- **Your goal**: Write out exactly the lines from the first line of the records below through the line that contains "Calculations on Re3SnGe2", and stop there.

- **Data shown**:
• • •

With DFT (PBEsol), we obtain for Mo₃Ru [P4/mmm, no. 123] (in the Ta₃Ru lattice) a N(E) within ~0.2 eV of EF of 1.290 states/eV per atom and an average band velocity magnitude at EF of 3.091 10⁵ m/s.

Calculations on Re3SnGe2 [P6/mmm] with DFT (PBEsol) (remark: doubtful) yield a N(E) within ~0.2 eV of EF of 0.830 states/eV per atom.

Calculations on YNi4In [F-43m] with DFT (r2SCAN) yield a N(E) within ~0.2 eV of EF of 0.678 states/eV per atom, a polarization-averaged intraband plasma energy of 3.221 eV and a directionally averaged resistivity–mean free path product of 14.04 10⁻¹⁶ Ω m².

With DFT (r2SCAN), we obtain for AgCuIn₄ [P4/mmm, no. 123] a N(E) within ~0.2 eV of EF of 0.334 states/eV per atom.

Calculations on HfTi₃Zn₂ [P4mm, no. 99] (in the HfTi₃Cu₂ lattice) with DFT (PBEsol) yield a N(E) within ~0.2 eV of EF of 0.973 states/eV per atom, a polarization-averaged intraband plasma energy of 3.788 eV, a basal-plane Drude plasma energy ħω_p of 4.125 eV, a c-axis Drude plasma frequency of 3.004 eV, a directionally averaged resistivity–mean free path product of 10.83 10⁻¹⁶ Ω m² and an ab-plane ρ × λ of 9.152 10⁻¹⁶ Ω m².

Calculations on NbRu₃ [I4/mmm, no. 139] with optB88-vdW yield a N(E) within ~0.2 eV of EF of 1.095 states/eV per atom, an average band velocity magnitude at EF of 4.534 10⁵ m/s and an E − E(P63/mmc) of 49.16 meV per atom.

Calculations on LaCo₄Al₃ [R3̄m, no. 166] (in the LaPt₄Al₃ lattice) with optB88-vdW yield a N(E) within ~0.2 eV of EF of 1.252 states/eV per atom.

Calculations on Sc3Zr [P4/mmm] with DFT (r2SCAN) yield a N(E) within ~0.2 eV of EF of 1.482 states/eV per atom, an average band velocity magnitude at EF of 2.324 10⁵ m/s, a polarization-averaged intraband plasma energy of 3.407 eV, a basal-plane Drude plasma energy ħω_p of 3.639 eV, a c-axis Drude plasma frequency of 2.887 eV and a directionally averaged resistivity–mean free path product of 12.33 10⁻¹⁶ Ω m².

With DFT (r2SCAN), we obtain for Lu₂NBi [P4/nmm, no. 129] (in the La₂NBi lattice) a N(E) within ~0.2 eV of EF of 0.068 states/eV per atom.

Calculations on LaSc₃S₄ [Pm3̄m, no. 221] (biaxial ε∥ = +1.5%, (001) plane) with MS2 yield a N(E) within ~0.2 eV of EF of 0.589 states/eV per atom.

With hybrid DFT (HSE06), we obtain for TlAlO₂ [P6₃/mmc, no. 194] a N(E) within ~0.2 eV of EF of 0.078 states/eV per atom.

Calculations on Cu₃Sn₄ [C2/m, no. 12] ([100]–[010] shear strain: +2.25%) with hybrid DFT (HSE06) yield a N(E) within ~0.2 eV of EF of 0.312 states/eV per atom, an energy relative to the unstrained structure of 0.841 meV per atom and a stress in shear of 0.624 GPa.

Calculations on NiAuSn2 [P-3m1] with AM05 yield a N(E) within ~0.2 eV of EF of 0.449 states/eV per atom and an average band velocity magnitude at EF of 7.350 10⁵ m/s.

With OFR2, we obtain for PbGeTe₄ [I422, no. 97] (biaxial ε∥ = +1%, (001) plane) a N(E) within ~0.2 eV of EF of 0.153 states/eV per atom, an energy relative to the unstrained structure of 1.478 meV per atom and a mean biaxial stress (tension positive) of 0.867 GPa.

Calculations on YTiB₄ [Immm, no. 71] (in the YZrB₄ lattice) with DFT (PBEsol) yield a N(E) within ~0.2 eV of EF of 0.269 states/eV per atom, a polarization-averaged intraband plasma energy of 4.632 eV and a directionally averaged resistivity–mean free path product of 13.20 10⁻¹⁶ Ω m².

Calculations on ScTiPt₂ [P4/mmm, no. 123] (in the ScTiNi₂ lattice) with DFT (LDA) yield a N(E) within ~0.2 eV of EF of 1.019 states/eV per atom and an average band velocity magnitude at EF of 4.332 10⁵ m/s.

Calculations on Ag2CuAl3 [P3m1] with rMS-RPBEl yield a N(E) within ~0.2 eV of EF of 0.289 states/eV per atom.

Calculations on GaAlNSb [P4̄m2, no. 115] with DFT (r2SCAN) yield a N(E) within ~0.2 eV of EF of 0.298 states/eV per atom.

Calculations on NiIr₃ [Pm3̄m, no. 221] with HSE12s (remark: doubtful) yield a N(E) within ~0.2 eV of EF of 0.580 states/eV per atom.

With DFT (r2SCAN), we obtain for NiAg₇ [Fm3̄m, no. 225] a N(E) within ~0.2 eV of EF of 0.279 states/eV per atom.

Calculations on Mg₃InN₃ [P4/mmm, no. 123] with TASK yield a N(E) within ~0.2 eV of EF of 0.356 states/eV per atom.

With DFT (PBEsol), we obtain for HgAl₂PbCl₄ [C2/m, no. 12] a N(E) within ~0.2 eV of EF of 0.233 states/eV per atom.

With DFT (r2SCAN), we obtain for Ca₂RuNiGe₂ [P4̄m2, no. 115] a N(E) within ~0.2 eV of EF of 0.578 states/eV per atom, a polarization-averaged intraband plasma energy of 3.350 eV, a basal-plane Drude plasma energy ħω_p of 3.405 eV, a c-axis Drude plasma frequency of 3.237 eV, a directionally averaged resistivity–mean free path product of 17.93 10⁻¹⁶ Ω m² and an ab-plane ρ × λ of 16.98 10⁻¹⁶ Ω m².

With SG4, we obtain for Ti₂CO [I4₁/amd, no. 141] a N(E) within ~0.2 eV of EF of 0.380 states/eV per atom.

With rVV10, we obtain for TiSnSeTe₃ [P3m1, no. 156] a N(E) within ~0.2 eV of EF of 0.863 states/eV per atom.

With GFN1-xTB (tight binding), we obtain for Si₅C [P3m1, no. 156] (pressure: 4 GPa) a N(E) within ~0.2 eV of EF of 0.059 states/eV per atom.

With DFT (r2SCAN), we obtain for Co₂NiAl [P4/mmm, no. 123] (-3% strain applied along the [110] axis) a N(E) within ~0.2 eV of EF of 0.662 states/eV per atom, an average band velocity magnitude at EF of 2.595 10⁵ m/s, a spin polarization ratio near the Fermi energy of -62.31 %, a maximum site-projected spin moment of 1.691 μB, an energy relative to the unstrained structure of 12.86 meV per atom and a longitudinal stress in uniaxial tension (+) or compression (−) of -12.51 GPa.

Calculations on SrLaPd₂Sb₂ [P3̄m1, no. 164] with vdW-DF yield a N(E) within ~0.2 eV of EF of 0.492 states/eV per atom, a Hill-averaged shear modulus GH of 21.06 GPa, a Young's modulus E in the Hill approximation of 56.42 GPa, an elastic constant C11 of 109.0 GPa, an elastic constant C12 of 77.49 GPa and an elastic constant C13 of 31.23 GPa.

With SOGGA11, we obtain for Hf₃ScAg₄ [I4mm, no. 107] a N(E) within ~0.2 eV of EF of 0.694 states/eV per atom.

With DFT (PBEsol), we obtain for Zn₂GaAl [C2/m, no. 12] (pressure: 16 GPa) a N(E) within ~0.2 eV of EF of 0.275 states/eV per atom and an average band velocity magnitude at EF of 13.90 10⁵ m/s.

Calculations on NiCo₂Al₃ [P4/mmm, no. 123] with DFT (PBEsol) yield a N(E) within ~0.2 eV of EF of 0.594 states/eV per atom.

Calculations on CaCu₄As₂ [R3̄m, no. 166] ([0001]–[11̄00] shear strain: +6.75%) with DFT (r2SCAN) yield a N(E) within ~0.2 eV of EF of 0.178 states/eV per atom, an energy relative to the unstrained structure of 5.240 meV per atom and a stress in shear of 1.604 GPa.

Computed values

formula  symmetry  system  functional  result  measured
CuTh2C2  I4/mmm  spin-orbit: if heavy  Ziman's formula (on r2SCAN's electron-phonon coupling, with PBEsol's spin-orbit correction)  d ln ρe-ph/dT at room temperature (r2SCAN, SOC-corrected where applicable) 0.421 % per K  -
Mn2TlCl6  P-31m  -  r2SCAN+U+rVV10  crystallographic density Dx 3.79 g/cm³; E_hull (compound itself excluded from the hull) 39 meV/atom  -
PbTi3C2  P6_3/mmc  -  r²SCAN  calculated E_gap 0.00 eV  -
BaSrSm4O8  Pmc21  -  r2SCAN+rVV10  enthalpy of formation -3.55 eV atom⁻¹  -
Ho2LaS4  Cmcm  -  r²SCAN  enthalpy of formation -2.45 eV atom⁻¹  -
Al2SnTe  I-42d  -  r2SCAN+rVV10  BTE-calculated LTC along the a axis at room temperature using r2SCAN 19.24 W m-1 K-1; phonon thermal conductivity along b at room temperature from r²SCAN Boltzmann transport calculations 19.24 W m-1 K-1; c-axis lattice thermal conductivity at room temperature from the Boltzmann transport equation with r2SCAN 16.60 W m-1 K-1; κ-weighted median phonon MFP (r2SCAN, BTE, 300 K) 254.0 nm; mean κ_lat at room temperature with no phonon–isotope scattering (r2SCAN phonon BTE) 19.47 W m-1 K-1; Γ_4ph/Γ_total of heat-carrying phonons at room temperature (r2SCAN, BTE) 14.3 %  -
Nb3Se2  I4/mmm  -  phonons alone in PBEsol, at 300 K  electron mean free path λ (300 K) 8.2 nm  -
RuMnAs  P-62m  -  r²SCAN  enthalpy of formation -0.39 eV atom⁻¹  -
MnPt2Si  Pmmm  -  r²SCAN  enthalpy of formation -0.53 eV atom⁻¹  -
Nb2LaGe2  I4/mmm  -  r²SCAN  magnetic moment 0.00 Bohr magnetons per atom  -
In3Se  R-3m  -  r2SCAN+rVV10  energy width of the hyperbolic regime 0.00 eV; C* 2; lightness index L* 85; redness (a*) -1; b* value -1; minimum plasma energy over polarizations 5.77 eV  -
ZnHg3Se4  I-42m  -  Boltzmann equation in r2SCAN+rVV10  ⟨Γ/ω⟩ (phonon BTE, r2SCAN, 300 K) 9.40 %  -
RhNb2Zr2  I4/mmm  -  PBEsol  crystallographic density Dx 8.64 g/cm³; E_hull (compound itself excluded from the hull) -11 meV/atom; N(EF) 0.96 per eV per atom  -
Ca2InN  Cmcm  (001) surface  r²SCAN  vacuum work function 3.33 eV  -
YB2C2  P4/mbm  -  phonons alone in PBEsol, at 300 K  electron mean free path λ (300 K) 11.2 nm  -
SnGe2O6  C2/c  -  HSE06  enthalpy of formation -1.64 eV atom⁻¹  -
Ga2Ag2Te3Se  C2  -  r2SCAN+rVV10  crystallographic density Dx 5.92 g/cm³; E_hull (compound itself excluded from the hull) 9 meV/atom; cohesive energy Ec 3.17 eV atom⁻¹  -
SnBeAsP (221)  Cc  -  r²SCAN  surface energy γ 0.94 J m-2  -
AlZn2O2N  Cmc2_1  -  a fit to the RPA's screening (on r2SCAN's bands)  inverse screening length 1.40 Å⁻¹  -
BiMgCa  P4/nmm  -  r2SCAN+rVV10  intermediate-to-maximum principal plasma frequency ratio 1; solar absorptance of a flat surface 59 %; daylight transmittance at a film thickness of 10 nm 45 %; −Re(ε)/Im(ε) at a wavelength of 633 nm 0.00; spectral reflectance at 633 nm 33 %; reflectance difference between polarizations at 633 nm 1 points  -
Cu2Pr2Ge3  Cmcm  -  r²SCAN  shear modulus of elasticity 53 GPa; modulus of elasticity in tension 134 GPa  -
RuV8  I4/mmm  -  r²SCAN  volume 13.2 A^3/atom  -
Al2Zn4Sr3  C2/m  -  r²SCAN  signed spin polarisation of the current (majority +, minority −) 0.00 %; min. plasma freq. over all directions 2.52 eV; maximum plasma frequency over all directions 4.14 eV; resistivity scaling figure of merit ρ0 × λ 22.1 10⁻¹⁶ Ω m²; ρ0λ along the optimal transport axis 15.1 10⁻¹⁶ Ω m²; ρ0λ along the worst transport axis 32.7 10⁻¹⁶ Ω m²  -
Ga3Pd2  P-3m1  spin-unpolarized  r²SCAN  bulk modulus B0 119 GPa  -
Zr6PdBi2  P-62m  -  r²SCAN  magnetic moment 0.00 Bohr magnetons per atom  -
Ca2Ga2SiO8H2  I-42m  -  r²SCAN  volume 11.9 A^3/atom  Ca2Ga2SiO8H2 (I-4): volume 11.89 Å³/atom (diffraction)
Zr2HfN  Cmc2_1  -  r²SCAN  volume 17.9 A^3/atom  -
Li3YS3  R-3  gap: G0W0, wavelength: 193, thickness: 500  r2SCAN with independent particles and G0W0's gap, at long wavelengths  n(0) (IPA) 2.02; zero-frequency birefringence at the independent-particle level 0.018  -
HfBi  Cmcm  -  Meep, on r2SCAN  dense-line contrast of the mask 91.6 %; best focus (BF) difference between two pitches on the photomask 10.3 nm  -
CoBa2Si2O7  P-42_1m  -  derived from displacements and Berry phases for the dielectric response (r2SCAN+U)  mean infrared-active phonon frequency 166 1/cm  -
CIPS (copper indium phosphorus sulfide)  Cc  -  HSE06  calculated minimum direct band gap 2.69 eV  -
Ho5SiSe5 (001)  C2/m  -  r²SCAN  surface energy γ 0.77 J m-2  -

• • •

- **Task response**:
With DFT (PBEsol), we obtain for Mo₃Ru [P4/mmm, no. 123] (in the Ta₃Ru lattice) a N(E) within ~0.2 eV of EF of 1.290 states/eV per atom and an average band velocity magnitude at EF of 3.091 10⁵ m/s.

Calculations on Re3SnGe2 [P6/mmm] with DFT (PBEsol) (remark: doubtful) yield a N(E) within ~0.2 eV of EF of 0.830 states/eV per atom.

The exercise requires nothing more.